Japanese tourism officials in areas that have been feeling the pinch of the recession are conducting promotional campaigns to attract Chinese travelers, hoping that foreign demand will act as a catalyst for local growth.

Hokkaido, for instance, has seen a drop of more than 10 percent in the number of visitors to its tourist spots this summer from a year earlier, due partly to the eruption in March of Mount Usu. The prefecture plans to set up a booth at a tourism exposition in Shanghai next month.

Tourism officials in Kyushu, meanwhile, are banking on the region’s proximity to China.

Nagasaki prefectural officials, for instance, have organized several promotional events since its governor visited China early last year, and the Miyazaki Prefectural Government sent a mission to Shanghai late last month to explore the prospects of lining up tourists from China.
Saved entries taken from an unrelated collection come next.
Task: estimate the r2SCAN result for Sr4NiRh2C5 in C2/m, no. 12.
Answer: dNN(C–C) 1.28 Å, Rh–C nearest-neighbor distance 1.93 Å, Ni–C nearest-neighbor distance 1.94 Å and Sr–C nearest-neighbor distance 2.73 Å

Task: estimate the r2SCAN result for Sr4Ag5Zn2 in P2/m.
Answer: imaginary part of the interband dielectric function at 0.5 eV 77, imaginary part of the interband dielectric function at 0.75 eV 41, imaginary part of the interband dielectric function at 1 eV 27, imaginary part of the interband dielectric function at 1.25 eV 22, imaginary part of the interband dielectric function at 1.5 eV 16 and imaginary part of the interband dielectric function at 2 eV 11

Q: What does r2SCAN give for Y2Ti2O5Se2 in I4/mmm, no. 139?
A: The average Bader volume per Y atom is 13.1 Å^3, the average Bader volume per Ti atom is 7.4 Å^3, the average Bader volume per O atom is 14.7 Å^3 and the average Bader volume per Se atom is 28.4 Å^3.

Task: estimate the HSE06 result for (NH4)3(HSO4)(SO4) in C2.
Answer: calculated smallest valence-to-conduction band separation at the same k-point 7.00 eV and calculated band gap in the presence of spin-orbit coupling 6.98 eV

Q: What does r2SCAN+rVV10 give for K3GaSe3 in P2_1/c, no. 14?
A: The electron density-of-states effective mass is 0.30 mₑ, the 300 K effective density of conduction-band states NC is 4.1e+18 cm⁻³, the energy of the next conduction band above the lowest one is 0.12 eV, the hole effective mass is 3.3 mₑ, the mdh* is 4.7 mₑ and the hole effective density of states (Nv) at 300 K is 2.5e+20 cm⁻³.

Task: estimate the r2SCAN result for NaCaTlPb in F-43m, no. 216.
Answer: average QTAIM charge of Na 0.79 e, average QTAIM charge of Ca 1.32 e, average QTAIM charge of Tl -0.70 e and average QTAIM charge of Pb -1.41 e

Q: What does r2SCAN give for ScCuBeP2 in P3m1, no. 156?
A: The absorption cross section per particle volume (C_abs/V) for a small sphere immersed in water, 400 to 700 nm is 11 μm²/μm³ and the absorption cross section per particle volume (C_abs/V) for a small sphere immersed in water, 700 to 1350 nm is 2.6 μm²/μm³.

Task: estimate the r2SCAN result for Ba2Al7Ge in P-4m2, no. 115.
Answer: average Bader volume per Ba atom 26.7 Å^3, average Bader volume per Al atom 22.0 Å^3 and average Bader volume per Ge atom 29.3 Å^3

Task: estimate the r2SCAN result for AgAl2 in P3m1, no. 156.
Answer: imaginary part of the interband dielectric function at 0.5 eV 211, imaginary part of the interband dielectric function at 0.75 eV 119, imaginary part of the interband dielectric function at 1 eV 80, imaginary part of the interband dielectric function at 1.25 eV 50, imaginary part of the interband dielectric function at 1.5 eV 35 and imaginary part of the interband dielectric function at 2 eV 23

Q: What does r2SCAN+rVV10 give for Y6Rh2AsTe3 in C2/m, no. 12?
A: The number of electrons in occupied 4d states per Y atom is 1.9, the occupied Y 4d band center relative to the Fermi level is -2.74 eV, the number of electrons in occupied 4d states per Rh atom is 8.5, the occupied Rh 4d band center relative to the Fermi level is -2.46 eV, the number of electrons in occupied 4s states per As atom is 1.5 and the occupied As 4s band center relative to the Fermi level is -10.97 eV.

Task: estimate the r2SCAN result for Hf2VGa2 in P4/mbm, no. 127.
Answer: ΔHf -0.5 eV/atom

Q: What does r2SCAN with spin–orbit coupling give for Na2C6O6S2Cl4·2H2O in P21/c?
A: The VB spin splitting is 0.00 meV, the valence-band spin-splitting coefficient α is 0.00 eV Å, the CB spin splitting is 0.00 meV and the spin-splitting parameter α of the conduction band is 0.00 eV Å.

Q: What does r2SCAN give for Nb12VSn3 in Pmmm, no. 47?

One skeptic amid these efforts is the Transport Ministry, where officials remain wary about illegal immigrants taking advantage of the package tours.

They point to Australia, which experienced illegal immigration from China after Canberra lifted its ban on Chinese tourist visas last year.

The ministry has already adopted punitive measures against travel companies that have organized tours from which five or more people slip away to stay in Japan illegally. Such firms can lose their right to operate for one month.

“These measures are to ensure that tourists will properly return home after their tour ends,” Vice Transport Minister Hisashi Umezaki said.

But critics say the measures will simply mean that tour guides will have to keep an ever-watchful eye on their groups.

“Those participating in these package tours are paying hundreds of thousands of yen in deposit to the Chinese tour companies in addition to travel expenses,” said Shinichiro Shiranishi, president of the Japan-China Friendship Association, adding that Chinese who are able to afford such fees are unlikely to attempt to live in Japan illegally.

Treating Chinese tourists as criminals runs counter to the promotion of friendship, he stressed.